The playlist from this one is a keeper, it's the leading contender for the soundtrack of summer 2023 if you'll be around my neck of the woods.
For the actual essays, I'm far, far, less enthusiastic than I was about the previous editions I've read, and I'm asking myself why that is. The conclusion I'm reaching is the sheer magnitude of the place. The other collections had a far more personal feeling, especially with Rome and Barcelona, the pieces were a pleasant mixture of intimacy and information. Similarly with Japan, though it's also a lot of ground to cover, a lot of those essays felt narrower in focus, and I wonder if at least I share some common ground in the sense that it's a capitalist country and what I'm used to.
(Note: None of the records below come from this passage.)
{"compound": "In2Ga2AsSb3", "space_group": "Pmm2", "system": "+2% biaxial strain in the (100) plane", "method": "SG4", "E_strain [meV per atom]": 6.744, "average of the two in-plane principal stresses (tension taken as positive) [GPa]": 1.877}
{"compound": "ramsdellite-type TiO₂", "system": "biaxial ε∥ = +1.2%, (100) plane", "method": "PBEsol", "wavenumber of the lowest-lying optical phonon at the Brillouin zone centre (negative if imaginary) [1/cm]": 50.34, "one-third of the trace of the high-frequency dielectric tensor": 6.304, "long-wavelength refractive index n∞ averaged over polarisation directions": 2.511, "lab value": "unstrained TiO2 (phase not stated): refractive index = 2.584 (single crystal); unstrained TiO2 (rutile, P42/mnm): electronic permittivity = 7.37 (weighted mean over directions)"}
{"compound": "Ba₃Sc₂ZrS₇O₂", "space_group": "No. 12", "method": "MS-PBEl", "electronic DOS in a window of about ±0.4 eV centered on the Fermi energy [states/eV per atom]": 0.478}
{"compound": "PtTe₂", "space_group": "No. 139", "method": "SCAN+rVV10", "electronic DOS in a window of about ±0.2 eV centered on the Fermi energy [states/eV per atom]": 0.632}
{"compound": "GaTeH", "space_group": "No. 2", "method": "LDA", "wavenumber of the lowest-lying optical phonon at the Brillouin zone centre (negative if imaginary) [1/cm]": 46.35}
{"compound": "TaZnGaSi", "space_group": "I-4m2", "method": "r2SCAN", "atomic volume [A^3/atom]": 14.9}
{"compound": "MoNiAl2", "space_group": "Fm-3m", "system": "+2% biaxial strain in the (001) plane", "method": "AM05", "remark": "without LO-TO splitting", "highest-frequency Γ mode without LO–TO splitting [1/cm]": 330}
{"compound": "Ti₄ZnInO₂", "space_group": "No. 187", "method": "optB88-vdW", "calculated band-gap energy [eV]": 0.00}
{"compound": "VF₅", "space_group": "No. 85", "method": "r2SCAN+D3(BJ)", "remark": "doubtful: two programs disagree under rVV10", "atomic volume [A^3/atom]": 13.4, "lab value": "VF5 (Pnma): volume = 14.16 Å³/atom (diffraction)"}
{"compound": "Zr3Ti6CN2", "space_group": "C2/m", "system": "+2.4% biaxial strain in the (001) plane", "method": "TM", "calculated band-gap energy [eV]": 0.00}
{"compound": "ZrNiCuSi₂", "space_group": "No. 119", "system": "+1.2% uniaxial deformation along [100]", "method": "PBEsol", "calculated band-gap energy [eV]": 0.00}
{"compound": "In3GaPSb3", "space_group": "Amm2", "method": "PBEsol", "atomic volume [A^3/atom]": 30.7}
{"compound": "Ti₄GaSn", "space_group": "No. 187", "system": "biaxial ε∥ = -4.5%, (112̄0) plane", "method": "HSE12s", "wavenumber of the lowest-lying optical phonon at the Brillouin zone centre (negative if imaginary) [1/cm]": 110.4}
{"compound": "Cu₃TaS₂Te₂", "space_group": "No. 35", "system": "under 4 GPa", "method": "HSE06", "calculated direct band gap [eV]": 2.229}
{"compound": "gamma-CuI", "space_group": "No. 216", "system": "under 2 GPa", "method": "PET-OMAD-S (machine-learned potential)", "bulk modulus [GPa]": 58, "lab value": "CuI (F-43m): bulk modulus = 36.6 GPa (powder, high-pressure neutron diffraction)"}
{"compound": "B₃As₂Sb", "space_group": "No. 44", "system": "(010) plane strained biaxially by +2.4%, remaining dimensions unchanged", "method": "PBEsol", "remark": "doubtful", "one-third of the trace of the high-frequency dielectric tensor": 10.89, "long-wavelength refractive index n∞ averaged over polarisation directions": 3.299}
{"compound": "AgNaSn₂I₆", "space_group": "No. 146", "method": "r2SCAN", "wavenumber of the lowest-lying optical phonon at the Brillouin zone centre (negative if imaginary) [1/cm]": 27.76}
{"compound": "CaGeTeSe", "space_group": "No. 10", "method": "r2SCAN", "orientationally averaged effective hole mass (harmonic average) [mₑ]": 0.479, "highest Gamma-point phonon wavenumber of the calculated cell [1/cm]": 231.7}
{"compound": "PdAuIn₂", "space_group": "No. 225", "system": "at the lattice parameters of PdNiIn₂", "method": "BEEF-vdW", "electronic DOS in a window of about ±0.2 eV centered on the Fermi energy [states/eV per atom]": 0.222, "mean carrier speed at the Fermi energy [10⁵ m/s]": 12.25}
{"compound": "InSnSb", "space_group": "No. 186", "system": "+1.2% uniaxial deformation along [0001]", "method": "PBEsol", "electronic DOS in a window of about ±0.2 eV centered on the Fermi energy [states/eV per atom]": 0.437, "E_strain [meV per atom]": 0.471, "applied uniaxial stress (σ > 0 for tension) [GPa]": 0.468}
{"compound": "WMoVC3", "space_group": "P-6", "method": "r2SCAN", "calculated band-gap energy [eV]": 0.00}
{"compound": "ordered Cd₀.₂Zn₀.₈S₀.₄Te₀.₆", "space_group": "No. 160", "method": "PBEsol", "θD from the mean sound velocity [K]": 237.0}
{"compound": "VTa₃Nb₂C₃", "space_group": "No. 156", "method": "PET-OMat-S (machine-learned potential)", "bulk modulus [GPa]": 224}
{"compound": "BaSrCdMoO₆", "space_group": "No. 216", "method": "HSE06", "remark": "doubtful", "orientationally averaged effective hole mass (harmonic average) [mₑ]": 0.657}
{"compound": "Ta₂W₂Re", "space_group": "No. 107", "method": "r2SCAN+SOC", "atomic volume [A^3/atom]": 16.4}
{"compound": "TaGeP", "space_group": "No. 129", "method": "r2SCAN", "atomic volume [A^3/atom]": 15.9}
{"compound": "TiSiO₄", "space_group": "No. 82", "method": "HSE06", "calculated band-gap energy [eV]": 5.91}
{"compound": "Hg3BeSe2Te2", "space_group": "Pmm2", "method": "SOGGA", "atomic volume [A^3/atom]": 27.8}
{"compound": "VGe2", "space_group": "I4/mmm", "method": "PET-MAD-S 1.6 (machine-learned potential)", "wavenumber of the lowest-lying optical phonon at the Brillouin zone centre (negative if imaginary) [1/cm]": 173.9}
{"compound": "TlNaTeBr₄Cl₂", "space_group": "No. 5", "system": "at the lattice parameters of KNaTeBr₄Cl₂", "method": "r2SCAN", "wavenumber of the lowest-lying optical phonon at the Brillouin zone centre (negative if imaginary) [1/cm]": 11.53}
{"compound": "fcc Ir", "space_group": "No. 225", "system": "biaxial ε∥ = +0.8%, (111) plane", "method": "GFN1-xTB (tight binding)", "atomic volume [A^3/atom]": 15.4, "lab value": "unstrained Ir (Fm-3m): volume = 14.15 Å³/atom (diffraction)"}
{"compound": "RbIn₄I₅", "space_group": "No. 87", "system": "(001) plane strained biaxially by +2.25%, remaining dimensions unchanged", "method": "PET-OMAD-S (machine-learned potential)", "remark": "without LO-TO splitting", "highest-frequency Γ mode without LO–TO splitting [1/cm]": 114}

Whearas in the India collection, we are inundated with far, far, to much information about the multitudes of languages, religions, politics, castes, beliefs.
If the collection intentionally did that, as some meta-commentary, maybe they've accomplished it, but a large part of these felt like they belonged in a publication like The Economist, which is to say, lacking a human touch.
I suppose if there's one thing I learned, is that that exact mixture and diversity is the beauty of India, and currently being threatened by politics aiming to make a homogonous Hindu identity. There are one or two films and books I may follow up on, and plus one points for the page that exposed Ghandi as a bit of a fraud since I always appreciate a bit of myth-busting.